GOAL OF THE EXERCISE: Repeat the data exactly as it stands.

[Dataset entries]

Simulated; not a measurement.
{"formula": "CoRhAs", "space_group": "Pnma", "property": "electric field gradients and quadrupole couplings", "method": {"name": "r²SCAN", "program": "dft", "known_error": "In our tests on 74 crystals, none a known magnet or with a U, 83 quadrupole couplings lay typically 10% from the measured ones, but small ones can be far off, and in four salts with nearly degenerate d orbitals Fe's Mössbauer splittings were mostly 1.6 to 3 times too large."}, "notes": ["The gradients are for atoms at rest. Vzz is the tensor's principal value of largest size. A coupling is the size of eQVzz/h, for the isotope's tabulated quadrupole moment Q (Stone, IAEA, INDC(NDS)-0833, 2021).", "The gradients are those of the magnetic state, whose order, uneven filling of the orbitals or slight distortion can give a site a gradient or an asymmetry that the structure's symmetry forbids. Where it makes a site's atoms differ, the largest is given. An NQR line leaves out the hyperfine field of that order, which would split it.", "The remaining notes are on the crystal's structure and ground state.", "A real form can lie above another if it is made at high pressure or temperature. DFT can also misrank two forms, as r²SCAN puts rutile above anatase, and hcp Co above bcc.", "r²SCAN puts the magnetic metals Cr, Fe and Co too low in energy beside many of their compounds, so one that has been made can seem unstable, most of all where that element is among its competing phases.", "r²SCAN can give a metal moments that are too large, or that the real one lacks, and can choose the wrong order."], "caution": "Some of these results are doubtful; see the notes after them.", "structure": {"cell": {"a": 5.992, "b": 3.74, "c": 6.924}, "sites": [["Co", "4c", 0.1396, 0.25, 0.0605], ["Rh", "4c", 0.036, 0.25, 0.6674], ["As", "4c", 0.2634, 0.25, 0.3731]], "relaxed_in": "r²SCAN", "starting_structure": "a measured one from the Crystallography Open Database"}, "values": {"sites": {"Co": {"Vzz_1e21_V_per_m2": -1.99, "asymmetry": 0.52, "isotope": "59Co", "quadrupole_coupling_size_MHz": 20.2, "highest_NQR_line_MHz": 4.2}, "Rh": {"Vzz_1e21_V_per_m2": 2.72, "asymmetry": 0.7}, "As": {"Vzz_1e21_V_per_m2": -5.0, "asymmetry": 0.08, "Vzz_axis": "at 18° to its shortest bond (to Co)", "isotope": "75As", "quadrupole_coupling_size_MHz": 37.6, "highest_NQR_line_MHz": 18.8}}}, "ground_state": {"method": "r²SCAN", "program": "dft", "energy_above_hull_meV_per_atom": 115, "magnetic_order": "ferromagnetic"}, "notes_on_the_results": {"notes": ["Among the atoms of As, Vzz lies along 2 different directions.", "By Löwdin's projections, As's p orbital along the axis of Vzz holds 1.23 electrons, and the two across it 1.20 each on average. These counts move charge from anions to cations, so they compare only between sites with like neighbours, and to about 0.03 electron. In our tests an imbalance of under 0.2 electron followed the gradient poorly.", "At Co and Rh, a coarser mesh of k-points may change the gradient by up to a quarter, or by 0.04 × 10²¹ V/m² where it is small.", "The remaining notes are on the crystal's structure and ground state.", "Another structure of this formula, one built by analogy with a form of NiRhAs, in space group P4/nmm, lies 6 meV per atom below the crystal."]}, "run_times": {"this_property": ["r²SCAN single point with electric field gradients, 2 runs (12 atoms, spin-polarised): 41 s (540 k-points) and 71 s (1,232 k-points) on 16 vCPUs (AMD EPYC).", "r²SCAN single point (12 atoms, 768 k-points, spin-polarised): 64 s on 16 vCPUs (AMD EPYC).", "Together these used 47 vCPU-minutes."]}}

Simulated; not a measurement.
{"formula": "YSc2Sn", "space_group": "Cmcm", "property": "altermagnetism and spin splitting", "method": {"name": "r²SCAN", "program": "dft", "known_error": "Its classing of a given order agreed with a second analysis for all 137 antiferromagnets in our tests, so it is as sure as the calculated order and structure."}, "notes": ["The values leave out spin–orbit coupling.", "The remaining notes are on the crystal's structure and ground state.", "r²SCAN can give a metal moments that are too large, or that the real one lacks, and can choose the wrong order."], "values": {"is_altermagnet": false, "largest_spin_moment_within_a_sphere_μB": 0.3}, "structure": {"cell": {"a": 4.401, "b": 21.272, "c": 4.495}, "sites": [["Y", "4c", 0, 0.1898, 0.25], ["Sc", "4c", 0, 0.56, 0.25], ["Sc", "4c", 0, 0.945, 0.25], ["Sn", "4c", 0, 0.3401, 0.25]], "relaxed_in": "r²SCAN", "starting_structure": "a calculated one from the Alexandria database"}, "ground_state": {"method": "r²SCAN", "program": "dft", "energy_above_hull_meV_per_atom": 23, "magnetic_order": "antiferromagnetic"}, "notes_on_the_results": {"notes": ["In the calculated order, spins are parallel out to 3.40 Å, and opposed in all of the Sc1–Sc1 pairs at 4.40 Å and in none at 4.49 Å. An element's sites are numbered as they come in the structure. The real crystal's pattern can be another.", "It isn't an altermagnet, since a translation takes one spin's atoms to the other's, which makes the two spins' bands the same at every k-point. None of the orders that were searched is one."]}}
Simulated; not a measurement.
{"formula": "CaAu", "space_group": "Pnma", "property": "electric field gradients and quadrupole couplings", "method": {"name": "r²SCAN", "program": "dft", "known_error": "In our tests on 74 crystals, 83 quadrupole couplings of various elements lay typically 10% from the measured ones, and within 25% four times in five, though small ones can be far off."}, "notes": ["The gradients are for atoms at rest. Vzz is the tensor's principal value of largest size. A coupling is the size of eQVzz/h, for the isotope's tabulated quadrupole moment Q (Stone, IAEA, INDC(NDS)-0833, 2021). The gradients are calculated with harder PAW data than usual, which can change the gradients at elements other than Au by about a tenth.", "Spin–orbit coupling is left out, which can move the gradients at and beside Au. In our tests it moved some heavy elements' by next to nothing, and Bi's in Bi₂Se₃ by over half."], "caution": "Some of these results are doubtful; see the notes after them.", "values": {"sites": {"Ca": {"Vzz_1e21_V_per_m2": -1.2, "asymmetry": 0.75, "isotope": "43Ca", "quadrupole_coupling_size_MHz": 1.18, "highest_NQR_line_MHz": 0.238}}}, "structure": {"cell": {"a": 7.487, "b": 4.578, "c": 5.859}, "sites": [["Ca", "4c", 0.1808, 0.25, 0.1366], ["Au", "4c", 0.0403, 0.25, 0.6429]], "relaxed_in": "r²SCAN", "starting_structure": "a calculated one from the Alexandria database"}, "ground_state": {"method": "r²SCAN", "program": "dft", "energy_above_hull_meV_per_atom": 0, "magnetic_order": "none"}, "notes_on_the_results": {"notes": ["By Löwdin's projections, Au's d orbitals hold 9.71 electrons, and dxy + dx²−y² − (dxz + dyz)/2 − dz² is −0.01, with z along the axis of Vzz. These counts move charge from anions to cations, so they compare only between sites with like neighbours, and to about 0.03 electron. A positive imbalance makes Vzz more positive, but uneven p orbitals, which aren't counted, often outweigh it.", "At Ca, a coarser mesh of k-points may change the gradient by up to a quarter, or by 0.04 × 10²¹ V/m² where it is small."]}, "run_times": {"this_property": ["r²SCAN single point with electric field gradients, 2 runs (8 atoms, 800 eV cutoff): 21 s (960 k-points) and 41 s (1,920 k-points) on 16 vCPUs (AMD EPYC).", "r²SCAN single point (8 atoms, 480 k-points): 53 s on 4 vCPUs (Intel Xeon).", "Together these used 20 vCPU-minutes."]}}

PROBLEM SOLUTION:
Simulated; not a measurement.
{"formula": "CoRhAs", "space_group": "Pnma", "property": "electric field gradients and quadrupole couplings", "method": {"name": "r²SCAN", "program": "dft", "known_error": "In our tests on 74 crystals, none a known magnet or with a U, 83 quadrupole couplings lay typically 10% from the measured ones, but small ones can be far off, and in four salts with nearly degenerate d orbitals Fe's Mössbauer splittings were mostly 1.6 to 3 times too large."}, "notes": ["The gradients are for atoms at rest. Vzz is the tensor's principal value of largest size. A coupling is the size of eQVzz/h, for the isotope's tabulated quadrupole moment Q (Stone, IAEA, INDC(NDS)-0833, 2021).", "The gradients are those of the magnetic state, whose order, uneven filling of the orbitals or slight distortion can give a site a gradient or an asymmetry that the structure's symmetry forbids. Where it makes a site's atoms differ, the largest is given. An NQR line leaves out the hyperfine field of that order, which would split it.", "The remaining notes are on the crystal's structure and ground state.", "A real form can lie above another if it is made at high pressure or temperature. DFT can also misrank two forms, as r²SCAN puts rutile above anatase, and hcp Co above bcc.", "r²SCAN puts the magnetic metals Cr, Fe and Co too low in energy beside many of their compounds, so one that has been made can seem unstable, most of all where that element is among its competing phases.", "r²SCAN can give a metal moments that are too large, or that the real one lacks, and can choose the wrong order."], "caution": "Some of these results are doubtful; see the notes after them.", "structure": {"cell": {"a": 5.992, "b": 3.74, "c": 6.924}, "sites": [["Co", "4c", 0.1396, 0.25, 0.0605], ["Rh", "4c", 0.036, 0.25, 0.6674], ["As", "4c", 0.2634, 0.25, 0.3731]], "relaxed_in": "r²SCAN", "starting_structure": "a measured one from the Crystallography Open Database"}, "values": {"sites": {"Co": {"Vzz_1e21_V_per_m2": -1.99, "asymmetry": 0.52, "isotope": "59Co", "quadrupole_coupling_size_MHz": 20.2, "highest_NQR_line_MHz": 4.2}, "Rh": {"Vzz_1e21_V_per_m2": 2.72, "asymmetry": 0.7}, "As": {"Vzz_1e21_V_per_m2": -5.0, "asymmetry": 0.08, "Vzz_axis": "at 18° to its shortest bond (to Co)", "isotope": "75As", "quadrupole_coupling_size_MHz": 37.6, "highest_NQR_line_MHz": 18.8}}}, "ground_state": {"method": "r²SCAN", "program": "dft", "energy_above_hull_meV_per_atom": 115, "magnetic_order": "ferromagnetic"}, "notes_on_the_results": {"notes": ["Among the atoms of As, Vzz lies along 2 different directions.", "By Löwdin's projections, As's p orbital along the axis of Vzz holds 1.23 electrons, and the two across it 1.20 each on average. These counts move charge from anions to cations, so they compare only between sites with like neighbours, and to about 0.03 electron. In our tests an imbalance of under 0.2 electron followed the gradient poorly.", "At Co and Rh, a coarser mesh of k-points may change the gradient by up to a quarter, or by 0.04 × 10²¹ V/m² where it is small.", "The remaining notes are on the crystal's structure and ground state.", "Another structure of this formula, one built by analogy with a form of NiRhAs, in space group P4/nmm, lies 6 meV per atom below the crystal."]}, "run_times": {"this_property": ["r²SCAN single point with electric field gradients, 2 runs (12 atoms, spin-polarised): 41 s (540 k-points) and 71 s (1,232 k-points) on 16 vCPUs (AMD EPYC).", "r²SCAN single point (12 atoms, 768 k-points, spin-polarised): 64 s on 16 vCPUs (AMD EPYC).", "Together these used 47 vCPU-minutes."]}}

Simulated; not a measurement.
{"formula": "YSc2Sn", "space_group": "Cmcm", "property": "altermagnetism and spin splitting", "method": {"name": "r²SCAN", "program": "dft", "known_error": "Its classing of a given order agreed with a second analysis for all 137 antiferromagnets in our tests, so it is as sure as the calculated order and structure."}, "notes": ["The values leave out spin–orbit coupling.", "The remaining notes are on the crystal's structure and ground state.", "r²SCAN can give a metal moments that are too large, or that the real one lacks, and can choose the wrong order."], "values": {"is_altermagnet": false, "largest_spin_moment_within_a_sphere_μB": 0.3}, "structure": {"cell": {"a": 4.401, "b": 21.272, "c": 4.495}, "sites": [["Y", "4c", 0, 0.1898, 0.25], ["Sc", "4c", 0, 0.56, 0.25], ["Sc", "4c", 0, 0.945, 0.25], ["Sn", "4c", 0, 0.3401, 0.25]], "relaxed_in": "r²SCAN", "starting_structure": "a calculated one from the Alexandria database"}, "ground_state": {"method": "r²SCAN", "program": "dft", "energy_above_hull_meV_per_atom": 23, "magnetic_order": "antiferromagnetic"}, "notes_on_the_results": {"notes": ["In the calculated order, spins are parallel out to 3.40 Å, and opposed in all of the Sc1–Sc1 pairs at 4.40 Å and in none at 4.49 Å. An element's sites are numbered as they come in the structure. The real crystal's pattern can be another.", "It isn't an altermagnet, since a translation takes one spin's atoms to the other's, which makes the two spins' bands the same at every k-point. None of the orders that were searched is one."]}}
Simulated; not a measurement.
{"formula": "CaAu", "space_group": "Pnma", "property": "electric field gradients and quadrupole couplings", "method": {"name": "r²SCAN", "program": "dft", "known_error": "In our tests on 74 crystals, 83 quadrupole couplings of various elements lay typically 10% from the measured ones, and within 25% four times in five, though small ones can be far off."}, "notes": ["The gradients are for atoms at rest. Vzz is the tensor's principal value of largest size. A coupling is the size of eQVzz/h, for the isotope's tabulated quadrupole moment Q (Stone, IAEA, INDC(NDS)-0833, 2021). The gradients are calculated with harder PAW data than usual, which can change the gradients at elements other than Au by about a tenth.", "Spin–orbit coupling is left out, which can move the gradients at and beside Au. In our tests it moved some heavy elements' by next to nothing, and Bi's in Bi₂Se₃ by over half."], "caution": "Some of these results are doubtful; see the notes after them.", "values": {"sites": {"Ca": {"Vzz_1e21_V_per_m2": -1.2, "asymmetry": 0.75, "isotope": "43Ca", "quadrupole_coupling_size_MHz": 1.18, "highest_NQR_line_MHz": 0.238}}}, "structure": {"cell": {"a": 7.487, "b": 4.578, "c": 5.859}, "sites": [["Ca", "4c", 0.1808, 0.25, 0.1366], ["Au", "4c", 0.0403, 0.25, 0.6429]], "relaxed_in": "r²SCAN", "starting_structure": "a calculated one from the Alexandria database"}, "ground_state": {"method": "r²SCAN", "program": "dft", "energy_above_hull_meV_per_atom": 0, "magnetic_order": "none"}, "notes_on_the_results": {"notes": ["By Löwdin's projections, Au's d orbitals hold 9.71 electrons, and dxy + dx²−y² − (dxz + dyz)/2 − dz² is −0.01, with z along the axis of Vzz. These counts move charge from anions to cations, so they compare only between sites with like neighbours, and to about 0.03 electron. A positive imbalance makes Vzz more positive, but uneven p orbitals, which aren't counted, often outweigh it.", "At Ca, a coarser mesh of k-points may change the gradient by up to a quarter, or by 0.04 × 10²¹ V/m² where it is small."]}, "run_times": {"this_property": ["r²SCAN single point with electric field gradients, 2 runs (8 atoms, 800 eV cutoff): 21 s (960 k-points) and 41 s (1,920 k-points) on 16 vCPUs (AMD EPYC).", "r²SCAN single point (8 atoms, 480 k-points): 53 s on 4 vCPUs (Intel Xeon).", "Together these used 20 vCPU-minutes."]}}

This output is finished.